Editor Michael McCoy is a native Wyomingite who, through no choice of his own, moved to Iowa (“the third greatest state in the nation,” he says) when he was only a few weeks old. After high school graduation, he beelined it back to the University of Wyoming, where he earned a degree in Anthropology and the nickname of “Mac.” In addition to his Teton-area editorial duties, Mac works for the Missoula, Montana-based Adventure Cycling Association and writes freelance articles and books about the outdoors. “But that’s enough about me,” he says. “This blog is about you. I will prime the pump with an entry now and then--but ultimately, we hope it will be our readers, both locals and out-of-staters, who keep the streams of conversation flowing.”

 

 

 

Contributing blogger Susan Traylor Lykes was born and raised in the Denver area, a third-generation Coloradan. She spent much of her childhood in the mountains, and took up fly fishing at the tender age of ten, wielding her grandfather’s old bamboo rod and Pflueger reel.

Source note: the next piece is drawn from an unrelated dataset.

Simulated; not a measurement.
{"property": "adsorption energy", "adsorbate": "AlCl3", "adsorbate_name": "aluminium trichloride", "adsorbate_formula": "AlCl3", "surface": "bare Re(0001)", "series": ["Adsorption of the methylaluminium chlorides on bare Re(0001), changing the number of Cl", "Adsorption of compounds of Al on bare Re(0001), changing the ligands", "Adsorption of AlCl3 on the close-packed faces of bare metals, changing the metal"], "definition": "The energy of the slab with one adsorbate, less those of the relaxed clean slab and the free adsorbate, so that a negative one means binding. It has no zero-point, thermal or spin–orbit term.", "method": "Plane-wave PAW DFT in our DFT code, with a dipole correction and Gaussian smearing of 0.2 eV, extrapolated to none. r²SCAN+rVV10 relaxed the slabs at a cutoff of 570 eV with a shifted 2×2 mesh, and their energies are single points with a Γ-centred 3×3 mesh. rev-vdW-DF2 and vdW-DF2 each relaxed the lowest structure and its references again, with no search of its own (so a looser form may be lower in it) and with the slab scaled to its own lattice, at 510 eV (570 for vdW-DF2). VASP 6.6.1 repeated the main single points at 600 eV, from two starts of the spins and with a free moment. Its slabs had real-space projectors, and each of their starts began with a rough run in RPBE. The free adsorbate is in a box, at Γ with 0.01 eV of smearing. Our DFT code's cutoffs are the middle of a smooth edge, and its single points have its search for lower electronic states. The slab's runs have no spin.", "slab": "The slab was cut from the bulk crystal, with 4 atomic layers. The lowest 2 are held at the bulk's places. Its cell has 64 Re, and one adsorbate on one side, which is 0.95 per nm².", "search": "The learned potential PET-MAD with D3 and another learned potential proposed poses from 208 starts and 48 further moves. DFT took a few steps in 10 trials, and went on to relax 5. The search was for the whole molecule, and didn't look for its reactions, whose products may lie much lower. Starts were put in contact, so a barrier may lie between the gas and a structure here.", "known_errors": "Against 16 measured energies of NH₃ and small organic molecules on Cu, Ag, Au and Pt, r²SCAN+rVV10 failed our check. It missed them by 0.22 eV on average (31% of their mean), always binding too strongly, and changes between like cases by 0.22 eV (42%). The other methods' errors in the energies were 11% in rev-vdW-DF2, 34% in vdW-DF2 and 55% in RPBE (4 cases). None of those adsorbates had Al or Cl. Against the RPA on its own structures, on Cu, Ru, Mo and TiN, r²SCAN+rVV10 bound molecules more strongly by 0.42 eV on average (44%, in 38 cases), and atoms and radicals by 0.45 eV (12%, in 17). rev-vdW-DF2 did so by 21% and 13%. In 70 random cases, two searches that were at least as thorough as this one differed by over 0.05 eV in five (by up to 1.2 eV, or about 50%), and in a sixth only one of them found a minimum with the molecule whole. So a lower structure is missed in a few per cent or more. In 25 cases, 1.3 to 2 times the area moved the energy by 0.02 eV on average (1%), and 0.19 at most. On ten metallic faces two more held layers moved CO's and O's energies by 0.06 eV on average (2%), and by 0.13 at most.", "notes": ["The energies count from a single molecule, but its vapour can be largely dimers or larger clusters, from which it would bind less strongly."], "adsorption_energy_eV": {"r²SCAN+rVV10": -2.63, "rev-vdW-DF2": -2.29, "vdW-DF2": -1.4, "r²SCAN+rVV10 in VASP": -2.63}, "agreement": "The 3 functionals agree on the sign. They span 1.23 eV, or 47% of r²SCAN+rVV10's value.", "the_same_from_half_of_Al2Cl6_eV": {"r²SCAN+rVV10": -1.91, "rev-vdW-DF2": -1.66, "vdW-DF2": -0.91, "r²SCAN+rVV10 in VASP": -1.9}, "log10_of_the_desorption_rate_per_s": {"about": "Only an estimate, which takes the binding energy for the barrier. Its prefactor of 1e16 per second is assumed, and could be off by two or three powers of ten. Each 0.1 eV of error in the energy is about another, and r²SCAN+rVV10 mostly binds too strongly, so the true rate is probably higher, and may lie outside the range. A reaction may come first.", "150 °C": {"r²SCAN+rVV10": -15, "range_over_the_functionals": [-15, -1]}, "300 °C": {"r²SCAN+rVV10": -7, "range_over_the_functionals": [-7, 4]}}, "in_r²SCAN+rVV10": {"geometry": {"about": "A bond here is a distance within 0.4 Å of the sum of two covalent radii, or 0.3 Å with H.", "binding": "Its Al is bonded to 3 Re of the surface; 3 of its Cl are each bonded to 1 Re of the surface.", "bonds_to_the_surface": {"adsorbate Al (which had bonds to 3 Cl) to surface Re": {"ang": [2.67, 2.67, 2.67], "bond_index_ICOBI": [0.28, 0.28, 0.28]}, "adsorbate Cl (which had bonds to 1 Al) to surface Re": {"ang": [2.74, 2.75, 2.75], "bond_index_ICOBI": [0.19, 0.18, 0.18]}}, "height_of_its_lowest_Al_over_the_outermost_Re_ang": 2.15, "its_most_changed_bonds_free_and_adsorbed_ang": {"Al–Cl": [[2.066, 2.171], [2.066, 2.17], [2.066, 2.169]]}, "angles_free_and_adsorbed_deg": {"at its bonded Al": [[120.0, 120.0, 120.0], [112.1, 112.1, 112.1]]}, "largest_move_in_the_slab_but_for_H_ang": {"Re": 0.1}, "shortest_distance_to_its_periodic_images_ang": 7.41}, "parts_of_the_energy_eV": {"straining_the_slab": 0.2, "straining_the_adsorbate": 0.81, "joining_the_two_in_those_shapes": -3.64}, "rVV10's_term_within_the_whole_eV": -0.59, "bader_charges_e": {"net_on_the_adsorbate's_atoms": -0.02, "at_its_closest_bonds_before_and_after": {"adsorbate Al (which had bonds to 3 Cl)": [2.44, 2.26], "adsorbate Cl (which had bonds to 1 Al)": [-0.81, -0.76], "surface Re": [-0.08, -0.17]}}, "dipole_of_the_free_adsorbate_debye": 0.0, "work_function_clean_and_covered_eV": [5.11, 5.0], "d_band_centre_of_the_clean_site_from_the_fermi_level_eV": {"Re": -0.39}, "vibrations": {"about": "Harmonic and unscaled. The slab is fixed but for atoms bonded to the adsorbate (unless 6.5 or more times as heavy as their partner), so some modes are partly the slab's. The zero-point change is with all of it fixed. The adsorbed list has only modes with over 12% of their kinetic energy on the adsorbate. Modes against the surface are rough, and those under 100 cm⁻¹ aren't listed.", "free_per_cm": [626, 624, 385, 200, 146, 145], "adsorbed_per_cm": [478, 476, 367, 259, 174, 170, 169, 120, 119, 118, 107, 105], "change_of_zero_point_energy_on_adsorption_eV": 0.02}, "other_relaxed_structures": [{"binding": "Its Al is bonded to 3 Re of the surface; 3 of its Cl are each bonded to 1 Re of the surface.", "closest_bonds": ["adsorbate Al (which had bonds to 3 Cl) to surface Re, 2.69 Å", "adsorbate Al (which had bonds to 3 Cl) to surface Re, 2.69 Å"], "energy_from_the_same_zero_eV": -2.59}, {"binding": "It is split into AlCl2 (bonded to the surface's Re) and Cl (bonded to the surface's Re). Within the adsorbate 1 Al–Cl bond opened.", "energy_from_the_same_zero_eV": -2.58}], "structure": {"about": "In Å, from the slab's nearest atom, with z along the outward normal.", "cell_ang": [[11.006, 0.0, 0.0], [-5.503, 9.532, 0.0], [0.0, 0.0, 28.0]], "adsorbate": ["Al 0.00 1.66 2.09", "Cl -1.80 2.70 2.71", "Cl 0.00 -0.42 2.72", "Cl 1.80 2.70 2.72"], "nearest_atoms_of_the_slab": ["Re 0.00 0.00 0.00", "Re 1.44 2.49 0.00", "Re -1.44 2.49 0.00", "Re 4.14 2.46 -0.08", "Re 1.38 -2.33 -0.08", "Re 2.76 4.85 -0.07", "Re -1.38 -2.33 -0.07", "Re -2.76 4.85 -0.08", "Re -4.15 2.46 -0.08", "Re 2.78 0.06 -0.07", "Re -2.77 0.06 -0.08", "Re 0.00 4.86 -0.08"]}}, "as_the_other_functionals_relaxed_it": {"rev-vdW-DF2": {"lattice_longer_by_percent": 0.5, "bond_from_its_Al_to_Re_ang": 2.68}, "vdW-DF2": {"lattice_longer_by_percent": 3.0, "binding": "Its Al is bonded to 3 Re of the surface; 1 of its Cl is bonded to 1 Re of the surface.", "bond_from_its_Al_to_Re_ang": 2.8}}, "orbital_levels_from_the_vacuum_eV": {"about": "An empty level within 1.2 eV of the vacuum is left out.", "r²SCAN+rVV10": {"free_adsorbate": {"highest_filled": -8.32, "lowest_empty": -1.8}}}, "runs_below": "They are those on the slab with its adsorbate, and any that ran out of memory. The references' had like inputs, and are left out with their warnings. The first steps were stopped after six on purpose, which our DFT code can call a failure.", "run_times": ["relaxations with a learned potential, and not DFT (68 atoms): 13 s on one shared H100.", "search for poses with the learned potential PET-MAD-S 1.6.0 and D3 (68 atoms): 449 s on 16 vCPUs (AMD EPYC).", "r²SCAN+rVV10 first steps from several poses in our DFT code, 3 runs (68 atoms): 291 to 630 s each on 8 vCPUs (AMD EPYC).", "r²SCAN+rVV10 relaxation in our DFT code, 3 runs (68 atoms): 115 to 138 s each on 8 vCPUs (AMD EPYC).", "r²SCAN+rVV10 forces at displaced structures, for vibrations, in our DFT code (68 atoms): 8,088 s on 8 vCPUs (Intel Xeon).", "run in our DFT code that needed more memory: 550 s on 8 vCPUs (Intel Xeon).", "r²SCAN+rVV10 single point in our DFT code (68 atoms): 274 s on 16 vCPUs (AMD EPYC).", "r²SCAN+rVV10 single point in our DFT code, 2 runs (68 atoms): 309 to 399 s each on 8 vCPUs (AMD EPYC).", "rev-vdW-DF2 relaxation in our DFT code (68 atoms): 130 s on 8 vCPUs (Intel Xeon).", "rev-vdW-DF2 single point in our DFT code (68 atoms): 141 s on 8 vCPUs (Intel Xeon).", "vdW-DF2 relaxation in our DFT code (68 atoms): 207 s on 8 vCPUs (Intel Xeon).", "vdW-DF2 single point in our DFT code (68 atoms): 135 s on 8 vCPUs (Intel Xeon)."]}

After graduating from the University of Vermont, Susan earned a master's degree in Town Planning from the University of Montana. For the past decade, she has focused on nonprofit land conservation and land use, serving on the boards of the Land Trust Alliance, the Teton Regional Land Trust, and the Orton Family Foundation.
Susan and her husband, Mayo, call both sides of the Tetons home. They are enthusiastic travelers and outdoorsmen — hiking, skiing, fly fishing, and bird hunting.

 

 

 

Contributing blogger Jeanne Anderson is a Cheyenne native and graduate of the University of Wyoming who has spent the last 25 years as a writer, PR consultant, columnist, and editor. Her passions include hiking, cooking reading, traveling, community, and creativity (she’s in her third term on the Idaho Commission on the Arts). She credits her broad practical streak to her parents, who started the first travel agency in the Cowboy State—from them she learned “every bathroom in the world is down the hall and to the left.” Jeanne and her husband Peter started Dark Horse Books in Driggs in 1995; their two-year experiment lasted 14 years. Now out from behind the bookstore counter, she’s looking forward to many new adventures.